TASKS TO CARRY OUT.
a) According to the CSV data source description, what is the default value of the parameter that decides whether the first line of the file is ignored?
b) Check each statement against the CSV data source description and answer yes if it agrees or no if it does not, quoting the words that decide it: (i) The file can be located on hdfs. (ii) The default value of skipBlankLine is false. (iii) In the script, the schema gives category the type string.

TEXT SEGMENT.
########
Description

Data source of a CSV (Comma Separated Values) file.

The file can reside in places including:

  • local file system
  • hdfs
  • http

Parameters

Name Description Type Required? Default Value
filePath File path String
schemaStr Formatted schema String
fieldDelimiter Field delimiter String “,”
quoteChar quote char Character “\””
skipBlankLine skipBlankLine Boolean true
rowDelimiter Row delimiter String “\n”
ignoreFirstLine Whether to ignore first line of csv file. Boolean false

Script Example

Csv Batch Source

  1. filePath = 'http://alink-dataset.cn-hangzhou.oss.aliyun-inc.com/csv/iris.csv'
  2. schema = 'sepal_length double, sepal_width double, petal_length double, petal_width double, category string'
  3. csvSource = CsvSourceBatchOp()\
  4. .setFilePath(filePath)\
  5. .setSchemaStr(schema)\
  6. .setFieldDelimiter(",")
  7. BatchOperator.collectToDataframe(csvSource)
########
DATA SEGMENT.
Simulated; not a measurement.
{"what": "Modifying a surface, as before an etch: added Br, on bare Cu(100)", "coverage": "8 Br atoms in the cell, which is 7.9 per nm², or 1/2 for each (1×1) cell of the unreconstructed face", "series": "The coverage changes, through 1, 4, 8, 12 and 16 in the cell.", "method": "Plane-wave PAW DFT in our DFT code, with a smooth cutoff centred on 570 eV, a Γ-centred 3×3 mesh, a dipole correction, and Gaussian smearing of 0.2 eV, extrapolated to zero. Slabs and gases were relaxed in r²SCAN+rVV10. RPBE and rev-vdW-DF2 are single points on the r²SCAN+rVV10 structures and lattice, and of those only rev-vdW-DF2 has dispersion. The cell keeps the untreated lattice, so a modified layer can be strained. Energies have no zero-point, thermal or spin–orbit terms, and none is a barrier. Each slab's energy had a search for lower electronic states, spin-polarised ones included. Each gas is the lowest of a few shapes, in each functional's own lowest spin, which needn't be the measured ground state.", "starting_surface": "Cu₈₀, over 101.4 Å². The slab was cut from the bulk crystal, with 5 atomic layers. The lowest 2 are held at the bulk's places.", "search": "Basin hopping with short anneals, on the learned potentials PET-MAD-XS and PET-MAD-S (1.6), which have no spin, tried 20,115 structures, with the added atoms on the surface, in its bonds and beneath it. The surface's own atoms could move, but none was added or lost. A structure didn't count if a molecule had come off, if two like added atoms had bonded, if one lay among the held atoms, or if it stood over 6 Å above the starting top. DFT calculated 16 of them and relaxed 2, with PET-MAD-S choosing the optimiser's steps. DFT ranked them without spin, apart from the few that had a search for lower states, and then tried 12 of the others again with spin. The lowest in this cell needn't be the real surface's form, nor one that it can reach.", "known_errors": "This kind's check against measurements passed for structures, and missed for energies and levels. In r²SCAN+rVV10, 25 bond lengths of adatoms on metals, Si and Ge were off by a mean 1.3% (0.03 Å), and the commonest site was right in all 30 layers, though for I on Ni(100) the lowest structure was a rebuilt one, and not the measured overlayer. It overbound H, O, Cl and I on metals by a mean 12% of the bond to the free atom (0.41 eV in 14 cases, against a mark of 8%), and by 28% in the four with a halogen. On those 14, rev-vdW-DF2 erred by 12% and RPBE by 5%. They take the lowest calculated coverage, which can be below the measured one. In r²SCAN+rVV10, eight changes of a work function, ionisation energy or electron affinity were off by a mean 38% (0.51 eV, against a mark of 25%), and 11 of 12 measured signs were right. The largest error was 87% (2.6 eV), for O on diamond, where the search found a rebuilt layer that the real surface needn't have. Against nine measured enthalpies of reactions among main-group gases, the bare electronic energies were off by a mean 2% (0.16 eV) in r²SCAN+rVV10, 8% in RPBE, 5% in rev-vdW-DF2 and 2% in HSE06. Against four of tungsten's fluorides, which also lack spin–orbit coupling, r²SCAN+rVV10 overbound by a mean 7% (0.9 eV). Removal energies haven't been checked against measurements, and aren't etch rates. They can jump by several eV between coverages, with how well the hole heals. RPBE's removal energies can be far below the others'. In one test each on Si, TiN and HfO₂, relaxing the slabs in RPBE at its own volume raised them by 1, 5 and 19% (up to 0.65 eV), which closed under a fifth of that difference. A second search, twice as hard and from another seed, lowered the mean reaction energy by over 0.02 eV in none of 30 plain overlayers, and in 6 of 42 rebuilt layers, by up to 6% (and by 25% in one further case, on TaN). On the same structures and one k-point, VASP differed from our DFT code by a mean 1% in both 27 reaction energies (0.01 eV) and 13 removal energies (0.05 eV).", "lowest_structure_in_r²SCAN+rVV10": "The added atoms lie on the surface, and break none of its back bonds.", "reaction_energies_eV (negative is downhill)": [{"reaction": "1/2 Br₂(g) → Br(surface)", "mean_from_the_starting_surface": {"r²SCAN+rVV10": -2.2, "RPBE": -1.27, "rev-vdW-DF2": -1.83}, "methods_on_its_sign": "they agree", "mean_from_4_to_8_in_the_cell": {"r²SCAN+rVV10": -2.0, "RPBE": -0.98, "rev-vdW-DF2": -1.64}}, {"reaction": "Br(g) → Br(surface)", "mean_from_the_starting_surface": {"r²SCAN+rVV10": -3.37, "RPBE": -2.38, "rev-vdW-DF2": -3.07}, "methods_on_its_sign": "they agree"}, {"reaction": "HBr(g) → Br(surface) + 1/2 H₂(g)", "mean_from_the_starting_surface": {"r²SCAN+rVV10": -1.68, "RPBE": -0.79, "rev-vdW-DF2": -1.39}, "methods_on_its_sign": "they agree"}], "taking_off_an_atom": {"about": "The energy to take one atom of the surface into the gas, alone or with ligands from within 5 Å. PET-MAD-S ranked up to 12 unlike atoms that have enough within that reach, and DFT relaxed what the easiest of those left behind. That had no further search, so each value is an upper bound on its reaction's energy in this cell. A lone atom was taken from a modified site. Bonds and moves are net changes, since a like atom can drop into the hole. Only these products were tried.", "from_this_surface": [{"leaves_as": "Cu(g)", "its_unpaired_electrons_in_r²SCAN+rVV10": 1, "energy_eV": {"r²SCAN+rVV10": 4.53, "RPBE": 3.19, "rev-vdW-DF2": 3.91}, "methods_on_the_sign": "they agree", "bonds_cut": {"Cu–Cu": 8, "Cu–Br": 2}, "atoms_tried": 1, "largest_move_of_the_rest_Å": 0.15}, {"leaves_as": "CuBr(g)", "its_unpaired_electrons_in_r²SCAN+rVV10": 0, "energy_eV": {"r²SCAN+rVV10": 3.88, "RPBE": 1.73, "rev-vdW-DF2": 3.14}, "methods_on_the_sign": "they agree", "bonds_cut": {"Cu–Cu": 8, "Cu–Br": 4}, "its_ligands": "It had 1 of its 1 ligand already.", "atoms_tried": 1, "largest_move_of_the_rest_Å": 0.43}, {"leaves_as": "CuBr₂(g)", "its_unpaired_electrons_in_r²SCAN+rVV10": 1, "energy_eV": {"r²SCAN+rVV10": 4.24, "RPBE": 1.43, "rev-vdW-DF2": 3.43}, "methods_on_the_sign": "they agree", "bonds_cut": {"Cu–Cu": 8, "Cu–Br": 6}, "its_ligands": "It had 2 of its 2 ligands already.", "atoms_tried": 1, "largest_move_of_the_rest_Å": 0.37}], "from_the_starting_surface": [{"leaves_as": "Cu(g)", "its_unpaired_electrons_in_r²SCAN+rVV10": 1, "energy_eV": {"r²SCAN+rVV10": 4.73, "RPBE": 3.5, "rev-vdW-DF2": 4.13}, "methods_on_the_sign": "they agree", "bonds_cut": {"Cu–Cu": 8}, "atoms_tried": 1, "largest_move_of_the_rest_Å": 0.03}]}, "the_modified_layer": {"about": "All in r²SCAN+rVV10, as means over each group. For the surface's own atoms, two numbers are the values before and after the modification. Bonds are judged by distance. A back bond joins two of the starting surface's atoms, other than H and terminal groups, and counts as broken once it's 25% longer or another atom has gone into it. ICOHP (more negative for a stronger covalent bond, and not a bond energy) and the bond order ICOBI come from our DFT code's own, still provisional projection, and compare only between bonds of the same elements. Bader's charges are left out where their basins are in doubt. Löwdin's depend on the projection, and show only trends.", "added_atoms": [{"atoms": "8 Br, bonded to 4 Cu", "height_over_those_Å": 1.81, "Bader_charge_e": -0.44, "Löwdin_charge_e": -0.41, "Br–Cu": {"length_Å": 2.54, "ICOHP_eV": -0.97, "ICOBI": 0.14}}], "lowest_and_highest_added_atom_over_the_starting_top_Å": [1.85, 1.85], "mean_distance_to_the_nearest_like_added_atom_Å": {"Br": 3.56}, "the_surface's_atoms": [{"atoms": "16 Cu, bonded to 2 Br of the added atoms", "rise_Å": 0.04, "Bader_charge_e": [-0.02, 0.21], "change_of_Löwdin_charge_e": 0.22, "back_bonds_an_atom": {"before": 8.0, "kept": 8.0}, "kept_back_bonds": {"to": "Cu", "length_Å": [2.499, 2.518], "ICOHP_eV": [-0.91, -0.83], "ICOBI": [0.129, 0.115]}}], "broken_back_bonds_in_the_cell": 0}, "levels_eV": {"work_function_before_and_after": {"r²SCAN+rVV10": [4.59, 5.06], "RPBE": [4.34, 4.77], "rev-vdW-DF2": [4.76, 5.13]}, "its_change": {"r²SCAN+rVV10": 0.46, "RPBE": 0.43, "rev-vdW-DF2": 0.37}}, "other_structures": {"others_that_r²SCAN+rVV10_relaxed_to_within_0.01_to_0.2_eV_a_cell": 0, "some_with_other_sites_or_bonds (which needn't be the next lowest)": [{"r²SCAN+rVV10_energy_above_this_one_eV_a_cell": 1.13, "added_atoms": "5 Br bonded to 4 Cu; 2 Br bonded to 2 Cu; 1 Br bonded to 1 Cu. Broken bonds of the surface's own: 8. New ones: 4."}]}, "structure": {"about": "Relaxed in r²SCAN+rVV10, in Cartesian Å, and without its 32 deepest atoms.", "cell": [[10.07, 0.0, 0.0], [0.0, 10.07, 0.0], [0.0, 0.0, 27.0]], "added": ["Br 10.07 7.55 10.94", "Br 2.52 5.04 10.94", "Br 7.55 0.00 10.94", "Br 0.00 2.52 10.94", "Br 5.04 7.55 10.94", "Br 5.03 2.52 10.94", "Br 2.52 10.07 10.94", "Br 7.55 5.03 10.94"], "others": ["Cu 8.81 8.81 9.13", "Cu 6.29 6.29 9.13", "Cu 6.29 8.81 9.13", "Cu 3.78 6.29 9.13", "Cu 3.78 3.78 9.13", "Cu 8.81 1.26 9.13", "Cu 8.81 3.78 9.13", "Cu 1.26 3.78 9.13", "Cu 8.81 6.29 9.13", "Cu 1.26 6.29 9.13", "Cu 1.26 1.26 9.13", "Cu 3.78 1.26 9.13", "Cu 6.29 3.78 9.13", "Cu 1.26 8.81 9.13", "Cu 3.78 8.81 9.13", "Cu 6.29 1.26 9.13", "Cu 5.04 7.55 7.35", "Cu 7.55 5.03 7.35", "Cu 2.52 5.03 7.35", "Cu 7.55 10.07 7.35", "Cu 10.07 7.55 7.35", "Cu 10.07 2.52 7.35", "Cu 5.04 2.52 7.35", "Cu 2.52 0.00 7.35", "Cu 7.55 7.55 7.34", "Cu 5.04 5.04 7.34", "Cu 10.07 10.07 7.34", "Cu 2.52 2.52 7.34", "Cu 7.55 2.52 7.34", "Cu 0.00 5.03 7.34", "Cu 2.52 7.55 7.34", "Cu 5.04 0.00 7.34", "Cu 3.78 3.78 5.56", "Cu 3.78 6.29 5.56", "Cu 3.78 8.81 5.56", "Cu 3.78 1.26 5.56", "Cu 6.29 3.78 5.56", "Cu 6.29 6.29 5.56", "Cu 6.29 8.81 5.56", "Cu 6.29 1.26 5.56", "Cu 8.81 3.78 5.56", "Cu 8.81 6.29 5.56", "Cu 1.26 3.78 5.56", "Cu 1.26 6.29 5.56", "Cu 1.26 8.81 5.56", "Cu 1.26 1.26 5.56", "Cu 8.81 8.81 5.56", "Cu 8.81 1.26 5.56"]}, "run_times": ["r²SCAN+rVV10 relaxation of the starting surface in our DFT code, with other functionals' single points (80 atoms): 1,246 s on 16 vCPUs (AMD EPYC).", "r²SCAN+rVV10 relaxations of a gas in our DFT code, with other functionals' single points, 7 runs (1 to 3 atoms): 29 to 1,428 s each on 8 vCPUs (AMD EPYC, Intel Xeon).", "relaxations with the treatment undone, on the learned potential PET-MAD-S (1.6): 137 s on 32 vCPUs (Intel Xeon).", "r²SCAN+rVV10 relaxations of the surfaces that products leave behind, in our DFT code, with other functionals' single points, 2 runs (79 to 87 atoms): 640 to 3,199 s each on 32 vCPUs (AMD EPYC, Intel Xeon).", "basin hopping on the learned potentials PET-MAD-XS and PET-MAD-S (1.6), 2 runs (88 atoms): 978 to 1,240 s each on 16 vCPUs (AMD EPYC).", "r²SCAN+rVV10 relaxations of a coverage's candidates in our DFT code, with other functionals' single points, 2 runs (88 atoms): 1,853 to 5,105 s each on 32 vCPUs (AMD EPYC, AMD EPYC 9755)."]}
########
TASK-BY-TASK ANSWERS.
a) The default value is false.

b) (i) Yes: "The file can reside in places including:" and "hdfs". (ii) No: "skipBlankLine Boolean true". (iii) Yes: "category string".